Only one span of the listing below is wanted: the lines from the one with "TlLiSe2 & P-3m1" through the one with "Te6BrCl2 & Cm", reproduced exactly, both ends kept.

————————

Computed values

compound & space group & method & result & measured \\
\hline
scandium tantalate & Pnc2 & r2SCAN meta-GGA & calculated smallest valence-to-conduction band separation at the same k-point 4.15 eV & - \\
MoLiO2 & Fd-3m & r2SCAN+U & calculated smallest valence-to-conduction band separation at the same k-point 3.20 eV & - \\
LaSbOSe2 & P21/m & HSE06 hybrid DFT & calculated smallest valence-to-conduction band separation at the same k-point 0.28 eV; ρ_calc 5.78 g/cm³ & LaSbOSe2 (P4/nmm): band gap 1.0 eV (powder, diffuse reflectance) \\
TlLiSe2 & P-3m1 & HSE06 hybrid DFT & calculated smallest valence-to-conduction band separation at the same k-point 1.17 eV & - \\
Te6BrCl2 & Cm & HSE06+D3 & calculated smallest valence-to-conduction band separation at the same k-point 1.09 eV; ρ_calc 5.59 g/cm³ & - \\
In2BaTe4 & Cccm & HSEsol & calculated smallest valence-to-conduction band separation at the same k-point 1.83 eV; calculated E_g (with SOC) 1.39 eV; ρ_calc 5.65 g/cm³; decomposition energy ΔE_d (compound minus competing phases) -62 meV/atom & - \\
Hf2OSe3 & P21/m & HSE06 hybrid DFT & calculated smallest valence-to-conduction band separation at the same k-point 1.32 eV & - \\
2H-WTe2 & P63/mmc & HSE06 hybrid DFT & calculated smallest valence-to-conduction band separation at the same k-point 1.48 eV & - \\
Gd2RbF7 & P-421m & GGA-PBE & calculated smallest valence-to-conduction band separation at the same k-point 4.42 eV & - \\
RhLi6Br8 & I4/mmm & r2SCAN meta-GGA & calculated smallest valence-to-conduction band separation at the same k-point 0.76 eV & - \\
CrFeF6 & P21/c & r2SCAN+U & calculated smallest valence-to-conduction band separation at the same k-point 2.64 eV & - \\
As4Se2S3 & P21/m & r2SCAN+rVV10 & calculated smallest valence-to-conduction band separation at the same k-point 1.99 eV & - \\
Sr2BN2Cl & R-3m & HSE06 hybrid DFT & calculated smallest valence-to-conduction band separation at the same k-point 4.12 eV & - \\
silver perrhenate & I41/amd & HSE06 hybrid DFT & calculated smallest valence-to-conduction band separation at the same k-point 4.38 eV & - \\
HfLuO3F & P21 & HSE06 hybrid DFT & calculated smallest valence-to-conduction band separation at the same k-point 5.92 eV; ρ_calc 9.47 g/cm³; decomposition energy ΔE_d (compound minus competing phases) 51 meV/atom & - \\
PHSF2 & P21/c & r2SCAN+D4 & calculated smallest valence-to-conduction band separation at the same k-point 4.94 eV & - \\
NbTeIBr2 & P2/c & HSE06 hybrid DFT & calculated smallest valence-to-conduction band separation at the same k-point 1.38 eV; calculated E_g (with SOC) 1.32 eV & - \\
barium fluoride & P21/m & HSE06 hybrid DFT & calculated smallest valence-to-conduction band separation at the same k-point 7.91 eV; ρ_calc 5.04 g/cm³; decomposition energy ΔE_d (compound minus competing phases) 60 meV/atom & BaF2 (fluorite, Fm-3m): smallest direct gap 11.0 eV (single crystal, Γ15-Γ1 interband transition, above exciton peak, reflection spectra), density 4.83 g/cm³ \\
TcLa2O5 & C2/c & r2SCAN meta-GGA & calculated smallest valence-to-conduction band separation at the same k-point 1.76 eV & - \\
hexagonal antiperovskite Ba3SbN & - & HSE06 hybrid DFT & calculated smallest valence-to-conduction band separation at the same k-point 1.43 eV & - \\
Ag2BaSiSe4 & I222 & HSE06 hybrid DFT & calculated smallest valence-to-conduction band separation at the same k-point 1.44 eV & - \\
MoWO6 & R3m & HSE06 hybrid DFT & calculated smallest valence-to-conduction band separation at the same k-point 3.48 eV; ρ_calc 5.58 g/cm³ & - \\
vacancy-ordered double perovskite cesium hexachlorostannate(IV) & - & HSE06 hybrid DFT & calculated smallest valence-to-conduction band separation at the same k-point 4.04 eV & optical gap 4.39 eV (powder, UV-vis absorption edge) \\
Sb4SeS5 & P1 & HSE06 hybrid DFT & calculated smallest valence-to-conduction band separation at the same k-point 2.08 eV & - \\
Hf2SrBaO6 & Imm2 & HSE06 hybrid DFT & calculated smallest valence-to-conduction band separation at the same k-point 5.56 eV & - \\
NaAcS2 & P63/mmc & HSEsol & calculated smallest valence-to-conduction band separation at the same k-point 3.40 eV; ρ_calc 4.74 g/cm³; decomposition energy ΔE_d (compound minus competing phases) 40 meV/atom & - \\
zinc oxalate & C2/m & HSE06 hybrid DFT & calculated smallest valence-to-conduction band separation at the same k-point 4.09 eV & - \\
LiMgBN2 & I-4m2 & HSE06 hybrid DFT & calculated smallest valence-to-conduction band separation at the same k-point 4.70 eV & - \\
germanium oxide & P-6m2 & HSE06 hybrid DFT & calculated smallest valence-to-conduction band separation at the same k-point 2.48 eV; ρ_calc 5.31 g/cm³; decomposition energy ΔE_d (compound minus competing phases) 482 meV/atom & GeO2 (amorphous, vitreous): density 3.637 g/cm³ (298 K); GeO2 (rutile, P42/mnm): band gap 4.6 eV (single crystal, spectroscopic ellipsometry) \\
ScNiRb2F6 & I4/mmm & r2SCAN+U & calculated smallest valence-to-conduction band separation at the same k-point 2.20 eV & - \\
AgCsS & Cmcm & GGA-PBE & calculated smallest valence-to-conduction band separation at the same k-point 1.92 eV & - \\
thallium tetrachlorogallate & I41/a & HSE06 hybrid DFT & calculated smallest valence-to-conduction band separation at the same k-point 5.11 eV & - \\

————————

- Reply:
TlLiSe2 & P-3m1 & HSE06 hybrid DFT & calculated smallest valence-to-conduction band separation at the same k-point 1.17 eV & - \\
Te6BrCl2 & Cm & HSE06+D3 & calculated smallest valence-to-conduction band separation at the same k-point 1.09 eV; ρ_calc 5.59 g/cm³ & - \\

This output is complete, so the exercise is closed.